──────── Excerpt
This project is read-only.

Random ideas for a new language based on Roslyn

Topics: C# Language Design
May 30, 2014 at 2:48 PM
Edited May 31, 2014 at 6:27 AM
[The title is not completely true. It's an extension to the current C# rather than a new language. So I intend to call it Extended# for now, short for "C# with Extensions."]

Hi, before I dive into any real work soon, I'd like to get comments from the community first. Any comments would be welcome and appreciated.
────────────────
**Task objective**: According to the forum post about ideas for a new language based on Roslyn, what does the author intend to call the extension to C# for now?
──────── Data supplied
Computed values

- Mg1 Mn1 N2 [R-3m]: r²SCAN net magnetization 0.0 μ_B/atom
- dolomite CaMg(CO3)2: r²SCAN principal component of the electric field gradient at the calcium site -1.66 ×10²¹ V/m², asymmetry parameter η of the Ca EFG tensor 0.00, Ca NQCC (absolute value) 1.63 MHz, highest ν_NQR(Ca) 0.350 MHz, principal component of the electric field gradient at the magnesium site -0.189 ×10²¹ V/m², asymmetry parameter η of the Mg EFG tensor 0.00
- Ag1 Au6 Sn2 [C2/m]: r²SCAN Re ε_r at 633 nm wavelength -18, optical dielectric constant (imaginary part, 633 nm) 20
- Br3 Tc1 [Pmmn]: HSE computed min. direct gap 1.53 eV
────────────────
**Answer to this exercise**: Extended#, short for "C# with Extensions."